Style Guide Benefits
New brands, legacy brands, individuals, and teams of all sizes can all benefit from brand and web style guides. After all, the key factor is ensuring that a brand and its messaging are displayed consistently across various platforms (website, social media, email marketing, web banners, etc). Style guides can begin with the basics (typography, buttons, links, & colors) and expand into complex design systems and even a resource library. The level of detail in a guide facilitates with future development as team members may change in time.
What does a style guide include?
Most importantly, a guide should align with the vision, mission, and values of a company. Understand who the brand is apart from personal opinions or subjective feelings. The guide should be a visual and sometimes literal [textual] reference of the brand story and emotional rapport conveyed to its audience.
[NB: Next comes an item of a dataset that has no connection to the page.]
First-principles data

Calculations on the (100) surface of CaPd4In2 in P42/mnm (3.9 Å film) with r2SCAN+rVV10 (remark: doubtful) yield a DOS within ~0.2 eV of E$_{F}$ of 0.414 states/eV per atom. With AM05, we obtain for a (110)-oriented surface of Mg$_{4}$ScZn$_{5}$ in P4/mmm, no. 123 (film thickness 9.2 Å) (remark: doubtful: the cells may differ in a second way, such as a distortion that only some of them made, so their differences needn't come from the stated change) a DOS within ~0.2 eV of E$_{F}$ of 0.459 states/eV per atom. Calculations on the (110) surface of Sc5Se4S in I4/m (12.0 Å film) with HISS+SOC yield a DOS within ~0.2 eV of E$_{F}$ of 0.335 states/eV per atom. With PBEsol, we obtain for Ti$_{6}$NO$_{2}$ in P$\bar{3}$1m, no. 162 a DOS within ~0.2 eV of E$_{F}$ of 0.671 states/eV per atom, a G$_{VRH}$ of 104.9 GPa, a VRH Young's modulus of 269.3 GPa, an elastic stiffness coefficient c$_{11}$ of 350.8 GPa, an elastic stiffness coefficient c$_{12}$ of 141.6 GPa and an elastic stiffness coefficient c$_{13}$ of 129.0 GPa. Calculations on a (100)-oriented film of Sc$_{3}$SiN (thickness ≈ 9 Å, indices referred to the ordered cell, In substituted for the outermost Sc) with HSE06 yield a DOS within ~0.2 eV of E$_{F}$ of 0.378 states/eV per atom. Calculations on a (001) film of IrNiO4 (about 10 Å thick (on the ordered crystal's own axes), with N for the outermost O) with LDA yield a DOS within ~0.2 eV of E$_{F}$ of 0.632 states/eV per atom and a maximum atom-resolved spin moment of 0.002 Bohr magnetons. Calculations on the (11-20) surface of Co4PdNi in P-6m2 (3.8 Å film) with PBEsol yield a DOS within ~0.2 eV of E$_{F}$ of 1.315 states/eV per atom, a spin polarization ratio near the Fermi energy of -72.23 % and a maximum atom-resolved spin moment of 1.986 Bohr magnetons. Calculations on a (11$\bar{2}$0)-oriented surface of Sr$_{2}$PdCuAs$_{2}$ in P$\bar{6}$m2, no. 187 (film thickness 8.4 Å) with HSE06 yield a DOS within ~0.2 eV of E$_{F}$ of 0.251 states/eV per atom.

Organization of assets is also key. If you’re a designer, create a style guide maintaining layers in either Photoshop or Illustrator. Make sure to package any required fonts and save swatches as an importable library or swatch panel for easy access and sharing.
If you’re a coder, it is even better to create an HTML document with the assets coded for ease of copying styles.
Identify headlines (h1, h2, h3, h4, h5, h6), as many as are most used and necessary, their font sizes, weights, color, and any transformations (e.g. uppercase), letter-spacing, and margins. Include body copy, ordered and unordered lists, inline links, and blockquotes/captions.
Establish a set of recognizable primary, secondary, and any tertiary or accent colors. Also include neutrals and any examples that are helpful in understanding when to use (or when not to use) a particular color. One to two colors may also be used for calls to action or alerts.
Define when prominent colors may be used for headers and footers.
Buttons are often a call-to-action color. They sometimes include an icon and often involve hover and/or transition states.
Think about how images are displayed – are there rounded corners or frames? How does the tone speak to the brand? If you think of Instagram, there are various filters and levels of contrast and saturation. Does the brand use black and white photography? Desaturated? A particular hue or level of contrast?
Icons can give context to content and denote functionality on your site; there’s an array of icon styles (e.g. line, sketch, flat, 3D). Choose or create a set that’s appropriate for the industry and compliments typography and other design elements.
Form fields allow users to interact with and send data through a website. In your style guide, define backgrounds, borders, border radii, active, focus, and hover states when applicable, and styled messages (e.g. This field is required. Your email was sent successfully.)
Define padding, margins, and space between lines of text, images, buttons, and form elements. Include particular sections and layouts that show hierarchy, the flow of content, and positioning. Space may be visualized using grids and/or columns.
Thinking back to the brand identity, include textual content that carries the “voice” of content and clarifies the level of formality, the point of view, and the style of communication that gives personality to the brand. Here’s an example of MailChimp’s Voice & Tone and another guide to better understand how to define a brand voice.
Dos & Don’ts
Dos and don’ts, as you would find in a brand guide, can also be helpful in a web style guide to share appropriate and incorrect usage or element pairings.
If this list seems overwhelming, fear not – items 1-4 will give you a jumpstart at defining an effective style guide. There are all sorts of creative examples floating around the web if you want to spend more time on yours. The most important factors are that the guide reflects the brand, is usable for you and others, boosts your workflow, and brings confidence through a better understanding of the brand design.